# [Work item]
Find "Crystal & Symmetry" and "Y₁₆O₂₃ & P1" in the records below. Copy the lines holding them and every line between, exactly, and no others.

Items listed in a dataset

# # # # #

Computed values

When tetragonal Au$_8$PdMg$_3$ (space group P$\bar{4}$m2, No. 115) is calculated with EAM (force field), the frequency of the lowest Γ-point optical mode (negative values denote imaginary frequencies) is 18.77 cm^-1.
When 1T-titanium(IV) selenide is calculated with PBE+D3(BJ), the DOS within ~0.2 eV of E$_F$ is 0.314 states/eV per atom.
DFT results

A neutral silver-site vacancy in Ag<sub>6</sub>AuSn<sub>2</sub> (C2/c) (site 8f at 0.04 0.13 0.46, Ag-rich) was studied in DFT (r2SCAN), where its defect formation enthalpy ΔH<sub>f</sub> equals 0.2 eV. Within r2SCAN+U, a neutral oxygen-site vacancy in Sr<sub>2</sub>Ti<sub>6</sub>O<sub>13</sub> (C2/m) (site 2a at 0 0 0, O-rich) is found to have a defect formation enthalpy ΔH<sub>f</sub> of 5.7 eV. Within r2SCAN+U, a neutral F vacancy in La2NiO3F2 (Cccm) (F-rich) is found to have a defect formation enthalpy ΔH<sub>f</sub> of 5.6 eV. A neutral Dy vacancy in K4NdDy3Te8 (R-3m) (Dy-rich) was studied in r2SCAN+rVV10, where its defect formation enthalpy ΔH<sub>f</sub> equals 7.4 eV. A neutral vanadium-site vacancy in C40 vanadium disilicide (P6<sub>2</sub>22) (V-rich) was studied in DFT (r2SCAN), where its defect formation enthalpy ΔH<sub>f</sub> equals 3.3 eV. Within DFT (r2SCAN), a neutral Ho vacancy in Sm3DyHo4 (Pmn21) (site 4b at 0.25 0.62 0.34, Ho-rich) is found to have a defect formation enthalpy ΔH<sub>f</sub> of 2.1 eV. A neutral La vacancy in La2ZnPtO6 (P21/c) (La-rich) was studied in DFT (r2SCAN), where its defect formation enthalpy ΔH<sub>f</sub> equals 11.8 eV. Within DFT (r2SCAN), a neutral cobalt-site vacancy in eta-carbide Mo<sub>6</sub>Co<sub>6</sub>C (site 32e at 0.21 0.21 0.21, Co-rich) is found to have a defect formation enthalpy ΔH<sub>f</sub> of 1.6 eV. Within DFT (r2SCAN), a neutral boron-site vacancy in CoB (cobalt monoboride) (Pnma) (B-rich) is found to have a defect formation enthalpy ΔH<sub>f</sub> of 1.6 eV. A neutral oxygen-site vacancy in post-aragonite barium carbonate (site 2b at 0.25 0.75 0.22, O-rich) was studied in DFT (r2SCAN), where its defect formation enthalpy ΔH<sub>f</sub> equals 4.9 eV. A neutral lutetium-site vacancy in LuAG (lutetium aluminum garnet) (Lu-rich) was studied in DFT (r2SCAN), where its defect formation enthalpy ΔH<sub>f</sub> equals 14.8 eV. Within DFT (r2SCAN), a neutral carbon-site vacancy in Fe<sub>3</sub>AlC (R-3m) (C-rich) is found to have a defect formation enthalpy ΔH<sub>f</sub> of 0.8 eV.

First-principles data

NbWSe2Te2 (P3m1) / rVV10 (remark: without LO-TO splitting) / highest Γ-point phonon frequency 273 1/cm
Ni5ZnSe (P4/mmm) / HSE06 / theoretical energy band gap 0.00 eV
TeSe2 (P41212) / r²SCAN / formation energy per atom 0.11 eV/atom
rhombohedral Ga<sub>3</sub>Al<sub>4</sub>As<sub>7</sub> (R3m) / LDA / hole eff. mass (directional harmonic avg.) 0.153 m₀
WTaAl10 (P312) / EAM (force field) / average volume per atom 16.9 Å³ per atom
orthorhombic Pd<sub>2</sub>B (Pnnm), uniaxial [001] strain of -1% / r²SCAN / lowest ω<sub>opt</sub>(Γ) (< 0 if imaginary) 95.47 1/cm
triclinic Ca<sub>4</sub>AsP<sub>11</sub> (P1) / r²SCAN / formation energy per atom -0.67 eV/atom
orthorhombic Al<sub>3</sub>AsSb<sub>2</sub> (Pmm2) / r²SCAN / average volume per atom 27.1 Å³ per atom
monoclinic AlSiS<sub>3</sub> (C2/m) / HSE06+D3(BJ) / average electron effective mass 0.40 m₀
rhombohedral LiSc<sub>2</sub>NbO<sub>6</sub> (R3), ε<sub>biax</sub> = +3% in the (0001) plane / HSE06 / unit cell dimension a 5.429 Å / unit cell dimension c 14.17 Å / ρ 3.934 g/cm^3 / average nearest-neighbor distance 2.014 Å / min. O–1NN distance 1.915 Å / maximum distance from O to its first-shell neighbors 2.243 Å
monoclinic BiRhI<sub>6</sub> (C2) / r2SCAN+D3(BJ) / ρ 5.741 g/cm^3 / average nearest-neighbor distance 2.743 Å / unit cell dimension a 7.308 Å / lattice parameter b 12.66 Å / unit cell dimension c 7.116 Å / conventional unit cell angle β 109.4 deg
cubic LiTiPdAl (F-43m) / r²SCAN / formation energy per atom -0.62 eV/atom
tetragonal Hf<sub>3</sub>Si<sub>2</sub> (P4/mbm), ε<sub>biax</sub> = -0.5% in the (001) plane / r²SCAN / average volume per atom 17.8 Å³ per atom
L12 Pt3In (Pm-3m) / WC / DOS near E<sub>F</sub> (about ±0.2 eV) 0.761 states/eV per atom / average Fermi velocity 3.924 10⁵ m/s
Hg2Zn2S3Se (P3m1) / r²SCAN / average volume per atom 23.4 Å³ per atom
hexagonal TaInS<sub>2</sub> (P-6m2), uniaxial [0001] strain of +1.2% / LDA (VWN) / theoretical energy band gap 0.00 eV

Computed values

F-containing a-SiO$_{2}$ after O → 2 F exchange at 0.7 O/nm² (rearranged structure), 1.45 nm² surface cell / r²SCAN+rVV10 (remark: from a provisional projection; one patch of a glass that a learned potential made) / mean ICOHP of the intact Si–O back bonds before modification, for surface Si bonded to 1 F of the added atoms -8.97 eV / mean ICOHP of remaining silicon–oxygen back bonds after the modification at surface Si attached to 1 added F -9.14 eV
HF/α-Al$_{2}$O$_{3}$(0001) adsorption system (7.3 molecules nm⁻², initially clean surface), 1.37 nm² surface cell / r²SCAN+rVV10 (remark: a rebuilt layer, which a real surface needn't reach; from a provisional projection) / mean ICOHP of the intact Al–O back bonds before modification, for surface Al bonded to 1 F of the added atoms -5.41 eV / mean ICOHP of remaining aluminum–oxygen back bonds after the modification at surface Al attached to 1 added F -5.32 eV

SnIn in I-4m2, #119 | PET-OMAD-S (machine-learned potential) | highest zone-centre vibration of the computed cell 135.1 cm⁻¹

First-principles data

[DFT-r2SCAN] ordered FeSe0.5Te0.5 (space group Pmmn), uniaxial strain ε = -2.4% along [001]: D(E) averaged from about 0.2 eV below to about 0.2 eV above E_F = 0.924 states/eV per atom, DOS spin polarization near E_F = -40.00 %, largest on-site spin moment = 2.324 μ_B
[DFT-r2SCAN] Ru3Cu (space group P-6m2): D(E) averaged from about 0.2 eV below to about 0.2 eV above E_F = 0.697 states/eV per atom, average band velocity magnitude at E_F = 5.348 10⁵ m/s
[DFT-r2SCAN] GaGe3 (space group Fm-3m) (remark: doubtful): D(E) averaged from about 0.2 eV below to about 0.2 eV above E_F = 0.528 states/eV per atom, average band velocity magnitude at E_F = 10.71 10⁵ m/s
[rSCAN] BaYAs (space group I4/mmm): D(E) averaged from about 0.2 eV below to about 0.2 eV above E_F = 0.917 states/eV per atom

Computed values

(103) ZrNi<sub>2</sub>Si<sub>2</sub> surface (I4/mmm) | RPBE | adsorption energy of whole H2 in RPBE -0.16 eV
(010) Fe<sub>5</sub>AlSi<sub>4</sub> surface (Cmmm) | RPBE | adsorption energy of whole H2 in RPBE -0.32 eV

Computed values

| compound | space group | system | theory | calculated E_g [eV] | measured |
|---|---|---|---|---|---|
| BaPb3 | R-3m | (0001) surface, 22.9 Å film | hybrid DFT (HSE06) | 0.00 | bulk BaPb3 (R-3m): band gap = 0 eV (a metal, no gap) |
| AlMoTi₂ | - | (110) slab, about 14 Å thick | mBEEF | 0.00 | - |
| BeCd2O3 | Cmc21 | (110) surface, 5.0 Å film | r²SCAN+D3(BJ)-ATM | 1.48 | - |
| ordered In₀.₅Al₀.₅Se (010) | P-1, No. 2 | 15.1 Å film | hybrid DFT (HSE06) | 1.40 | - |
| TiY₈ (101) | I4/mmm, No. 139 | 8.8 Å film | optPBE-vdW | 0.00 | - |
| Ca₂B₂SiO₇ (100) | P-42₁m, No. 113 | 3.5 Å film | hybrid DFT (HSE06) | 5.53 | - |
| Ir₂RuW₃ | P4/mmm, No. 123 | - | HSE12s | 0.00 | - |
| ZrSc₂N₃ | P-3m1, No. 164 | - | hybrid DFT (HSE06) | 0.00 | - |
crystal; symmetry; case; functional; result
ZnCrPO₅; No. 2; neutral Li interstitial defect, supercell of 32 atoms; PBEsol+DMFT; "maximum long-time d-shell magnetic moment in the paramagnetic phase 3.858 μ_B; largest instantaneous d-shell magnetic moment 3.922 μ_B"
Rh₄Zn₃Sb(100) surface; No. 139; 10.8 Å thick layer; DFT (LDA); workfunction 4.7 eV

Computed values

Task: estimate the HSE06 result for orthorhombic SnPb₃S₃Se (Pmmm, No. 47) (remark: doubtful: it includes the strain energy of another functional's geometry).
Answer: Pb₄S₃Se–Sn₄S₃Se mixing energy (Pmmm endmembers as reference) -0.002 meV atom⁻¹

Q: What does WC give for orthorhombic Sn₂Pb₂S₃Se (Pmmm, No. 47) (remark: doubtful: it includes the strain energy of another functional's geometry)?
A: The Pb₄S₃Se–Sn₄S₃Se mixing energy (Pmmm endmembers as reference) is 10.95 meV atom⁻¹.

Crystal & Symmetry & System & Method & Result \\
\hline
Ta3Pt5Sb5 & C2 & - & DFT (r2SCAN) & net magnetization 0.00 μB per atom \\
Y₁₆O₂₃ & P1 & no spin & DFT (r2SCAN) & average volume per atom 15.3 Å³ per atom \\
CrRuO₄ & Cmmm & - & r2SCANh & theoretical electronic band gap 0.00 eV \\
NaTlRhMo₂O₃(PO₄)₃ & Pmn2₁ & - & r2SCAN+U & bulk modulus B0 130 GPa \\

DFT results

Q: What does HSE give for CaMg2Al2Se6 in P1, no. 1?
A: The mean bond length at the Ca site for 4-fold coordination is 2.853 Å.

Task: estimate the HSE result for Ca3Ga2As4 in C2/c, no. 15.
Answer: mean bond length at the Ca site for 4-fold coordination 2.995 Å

# # # # #

# [Exercise solution]
Crystal & Symmetry & System & Method & Result \\
\hline
Ta3Pt5Sb5 & C2 & - & DFT (r2SCAN) & net magnetization 0.00 μB per atom \\
Y₁₆O₂₃ & P1 & no spin & DFT (r2SCAN) & average volume per atom 15.3 Å³ per atom \\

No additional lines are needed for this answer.